Teslin Participaties Coöperatief U.A. managed by Teslin Capital Management BV and KKR & Co. Inc. (NYSE:KKR) reached a conditional agreement on recommended all-cash public offer to acquire remaining 89.2% stake in Accell Group N.V. (ENXTAM:ACCEL) for €1.4 billion on January 24, 2022. Under the terms, offerors will pay €58 per share. Offeror has received a binding equity commitment letter from funds advised by KKR, for fully committed equity financing in an aggregate amount of €1.15 billion. In addition, the Offeror has received binding debt commitments from KKR Capital Markets, Goldman Sachs and ABN Amro for an aggregate amount of €700 million which are fully committed on a 'certain funds' basis. Termination fee is set to €15.5 million or 1% of aggregate value. Accell's business and operations will be maintained in their current form under the ownership of the offerors, Accell's corporate identity, integrity, values and culture will be maintained, and Accell's headquarters will remain in its current location in Heerenveen, the Netherlands.
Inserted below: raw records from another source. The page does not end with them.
| formula | symmetry | case | experiment | functional | remark | result |
|---|---|---|---|---|---|---|
| Cs2AgBiBr6 | Fm-3m | - | highest zone-centre phonon 175 cm⁻¹ (single crystal, Raman spectroscopy at 532 nm) | RPBE | without LO-TO splitting | top zone-centre optical mode 146 1/cm |
| copper iron selenide (CuFeSe$_2$) | #111 | geometry optimized with r2SCAN | - | LC-ωPBE | - | computed smallest direct band-gap energy E$_g$,dir 5.87 eV |
| Be$_3$Al$_2$Si$_6$O$_{18}$ beryl | - | - | volume 11.64 Å³/atom (diffraction) | rVV10 | - | volume per atom 12 Å3/atom |
| Ti3GeC2 | P63/mmc | - | - | r2SCAN+rVV10 | - | magnetic moment per atom 0.0 μ_B/atom |
| cubic spinel cadmium chromite | - | - | electronic permittivity 4.6 (cubic spinel, single crystal, infrared reflectivity fit) | LDA | - | ion-clamped dielectric constant 7.02 |
| cobalt monoboride (CoB) | #62 | - | - | r²SCAN | - | ΔH$_f$ -0.3 eV per atom |
| Ba3Er2P4S16 | Pbcn | - | - | r2SCANh | 4f levels left out | computed band gap 3.4 eV |
| russellite bismuth tungstate | - | - | a = 5.441, b = 16.44, c = 5.47 Å (298 K, powder XRD, on the paper's own axes) | MS2 | - | a 5.462 Å; lattice constant b 16.514 Å; unit-cell parameter c 5.471 Å |
| Heusler Co$_2$TiAl | - | - | formation enthalpy -220 kJ/mol, or -0.57 eV/atom (powder, 298 K, high-temperature direct synthesis calorimetry) | PBE | - | ΔH$_f$ -0.6 eV per atom |
| A15 Nb3Sn | Pm-3n | - | volume 18.42 Å³/atom (diffraction) | revPBE | - | volume per atom 19 Å3/atom |
| sodium ferrite (NaFeO$_2$) | #33 | - | volume 13.60 Å³/atom (diffraction) | r²SCAN | - | volume per atom 13 Å3/atom |
| siderite (iron carbonate) | - | - | bulk modulus 123.7 GPa (siderite, adiabatic) | BEEF-vdW, under hydrostatic pressure | - | bulk elastic modulus 92 GPa |
| wurtz-kesterite Li$_2$ZnSnSe$_4$ | - | - | - | r2SCAN+D3 | - | ΔH$_f$ -0.9 eV per atom |
| orthorhombic SiS2 | Ibam | - | volume 24.96 Å³/atom (diffraction) | PBEsol | - | volume per atom 26 Å3/atom |
| orthorhombic strontium plumbate | - | geometry optimized with r2SCAN | band gap 1.76 eV (optical) | G0W0@PBE | - | computed smallest direct band-gap energy E$_g$,dir 1.42 eV |
| tetragonal thallium indium diselenide | - | - | - | RPBE | - | ΔH$_f$ -0.5 eV per atom |
| Fe3P | I-4 | - | - | r2SCAN+rVV10 | - | E$_{coh}$ 4.86 eV per atom |
| tin niobate (SnNb$_2$O$_6$) | #15 | - | - | r2SCAN+rVV10 | - | computed smallest direct band-gap energy E$_g$,dir 1.98 eV |
| Nb2CAs MAX phase | P63/mmc | - | - | PBE+D3 | - | volume per atom 14 Å3/atom |
| diamond cubic silicon | - | - | a = 5.43 Å (face-centred cubic) | HSEsol | - | a 5.418 Å |
| B2 rhodium aluminide | #221 | - | formation enthalpy -212.7 kJ/mol (powder, direct synthesis calorimetry) | BLYP | - | ΔH$_f$ -1.1 eV per atom |
| phenakite-type FLiBe | - | - | formation enthalpy -544.18 kcal/mol (298 K) | vdW-DF-cx | - | ΔH$_f$ -3.2 eV per atom |
| PbCl2-type thorium disulfide | - | - | a = 7.263, b = 4.267, c = 8.617 Å (diffraction, on the paper's own axes) | rVV10 | - | a 7.352 Å; lattice constant b 4.334 Å; unit-cell parameter c 8.733 Å |
| KAg$_2$PS$_4$ | #121 | - | - | vdW-DF-cx | - | ΔH$_f$ -0.5 eV per atom |
| V2CAs | P63/mmc | - | - | optB88-vdW | - | ΔH$_f$ -0.6 eV per atom |
| Cs$_2$W$_3$O$_9$(TeO$_3$) | #173 | - | - | HSE06, corrected for spin-orbit coupling | - | computed smallest direct band-gap energy E$_g$,dir 3.91 eV |
| SbSBr | Pnma | - | - | rev-vdW-DF2 | - | ΔH$_f$ -0.5 eV per atom |
| demicheleite-(Cl) (BiSCl) | Pnma | - | a = 7.751, b = 3.995, c = 9.992 Å (diffraction, on the paper's own axes) | rVV10 | - | a 7.855 Å; lattice constant b 4.053 Å; unit-cell parameter c 9.943 Å |
| Na2WO4 | Fd-3m | - | formation enthalpy -1545 kJ/mol (reaction calorimetry) | revPBE | - | ΔH$_f$ -2.1 eV per atom |
| rutile TiO2 | P42/mnm | - | a = 4.593, c = 2.961 Å (rutile) | HSEsol | - | a 4.547 Å; unit-cell parameter c 2.928 Å |
| hcp Cd | P63/mmc | - | shear modulus 25.1 GPa, Young's modulus 60 GPa (293 K), Poisson's ratio 0.3 (293 K, isotropic solid), C11 114.5 GPa (hcp, single crystal, 300 K, adiabatic), C12 39.3 GPa (hcp, 293 K), C13 39.9 GPa (hexagonal, single crystal, 300 K) | AM05 | - | aggregate shear modulus 26.0 GPa; aggregate Young's modulus 67.3 GPa; orientation-averaged Poisson's ratio 0.292; elastic stiffness constant C$_{11}$ 129 GPa; elastic stiffness constant C$_{12}$ 46.8 GPa; elastic stiffness constant C$_{13}$ 35.9 GPa |
| rock-salt strontium sulfide | #225 | - | zone-centre LO phonon 282 cm⁻¹ | r2SCAN+D4 | - | highest Γ phonon frequency (with NAC) 291 1/cm; wavenumber of the LO mode at the zone centre 291 1/cm |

Hoogh Blarick, holding approx. 7.5% of the Shares, has irrevocably committed to tender. If acceptance level reached to 95% or more, then Accell Group N.V. will be delisted. As of June 13, 2022, 21,329,994 Shares, representing approximately 79.43% were tendered under the Offer.

The offerors and Accell Group believe that Accell would be better positioned under private ownership to make long-term investments in its business to drive future growth amid a dynamic global environment full of challenges and opportunities. All existing rights and benefits of the Accell's employees will be respected and no reduction of the workforce of the Accell is envisaged as a direct consequence of the Transaction or completion thereof. Accell's existing Board of Management, comprised of Chief Executive Officer Ton Anbeek, Chief Financial Officer Ruben Baldew and, from February 1, 2022, CSCO Francesca Gamboni, will continue to lead the Accell.

Transaction is subject to regulatory approval, approval by shareholders of Accell, competition clearance, minimum tender of 95%, the offeror having received executed copies of resignation letters from the non-continuing members of the Supervisory Board regarding their resignation with effect as per the settlement of the offer. As of January 24, 2022, Board of Directors of Accell unanimously approved the transaction. As of March 24, 2022, the European Commission (EC) has given the approval to the transaction. Offeror anticipate that the Offer will close in late Q2 or early Q3 2022. If, after the post-acceptance period, the offeror holds at least 95% of the shares, the offeror will as soon as possible commence a compulsory acquisition procedure or a takeover buy-out procedure to obtain 100% of the shares. On June 9, 2022, offer has become unconditional. The offer period will commence from June 10, 2022 to June 23, 2022.

AXECO Corporate Finance is acting as financial advisor and fairness opinion provider and Stefan Wissing, Sybren de Beurs, Homme ten Have, Nina Kielman, Paul van der Bijl and Nima Lorjé of NautaDutilh N.V. is acting as legal advisor to Accell Group. Rabobank is acting as independent financial advisor and fairness opinion provider and WAKKIE+PERRICK is acting as independent legal advisor to the Supervisory Board. On behalf of KKR and the Consortium, Goldman Sachs is acting as financial advisor, Jan-Hendrik Horsmeier and Stephanie Horowitz of Clifford Chance LLP as legal advisor and Allen & Overy LLP is acting as Teslin's legal advisor. CFF Communications is acting as Accell Group's communications advisor. Meines Holla & Partners acted as communications advisor to KKR and Teslin.

Teslin Participaties Coöperatief U.A. managed by Teslin Capital Management BV and KKR & Co. Inc. (NYSE:KKR) completed the acquisition of remaining 89.2% stake in Accell Group N.V. on June 23, 2022. 26,020,905 Shares, representing approximately 96.90% of the aggregate issued and outstanding share capital of Accell Group has been tendered. Teslin Participaties Coöperatief U.A. managed by Teslin Capital Management BV and KKR & Co. Inc will as soon as possible initiate legal buy-out proceedings in order to obtain 100% of the shares.